When we look back at a young Mitch McGary and his career at the University of Michigan, the most common sentiment will probably be "what could have been?" After McGary showed some potential in limited playing time early on in his freshman season, he became a breakout star during the NCAA Tournament thanks to his energy and rebounding, as well as some well-time passes from Trey Burke.
The game that marked the arrival of Mitch McGary as a major NBA prospect was the 4/5 matchup that Michigan faced against VCU in the third round of the 2013 NCAA Tournament. Under head coach Shaka Smart, the Rams were and still are a team that uses its lack of size to its advantage by pressuring bigger, clumsier teams into turnovers and creating transition opportunities.

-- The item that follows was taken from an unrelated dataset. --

At the ML-HSE level, BiCu12O16Ti3 (No. 191) shows a predicted band gap of 0.00 eV.
At the ML-HSE level, CCa4Ge (No. 166) shows a predicted band gap of 0.63 eV.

Fortunately for the Wolverines, McGary isn't your average big man. Bursting with athleticism and inside finishing ability, McGary torched VCU for 21 points on 10-for-11 shooting while only turning the ball over two times and grabbing 14 rebounds. With McGary leading the team in scoring, Michigan trounced VCU 78-53 and moved on to the Sweet 16, where they would face the heavily favored Kansas Jayhawks.
Scoring a bunch of points against VCU was nice, but how would McGary fare against a major powerhouse like Kansas with its outstanding center Jeff Withey patrolling the middle of the floor? Quite well, it turns out.
With Withey on the floor for 39 of the game's 45 minutes, McGary proved he was up for the challenge, pounding Kansas for 25 points and 14 rebounds, five of which were on the offensive end. Once again, the freshman big man was Michigan's leading scorer, and once again, the Wolverines pulled out a huge victory, triumphing over Kansas 87-85 in overtime.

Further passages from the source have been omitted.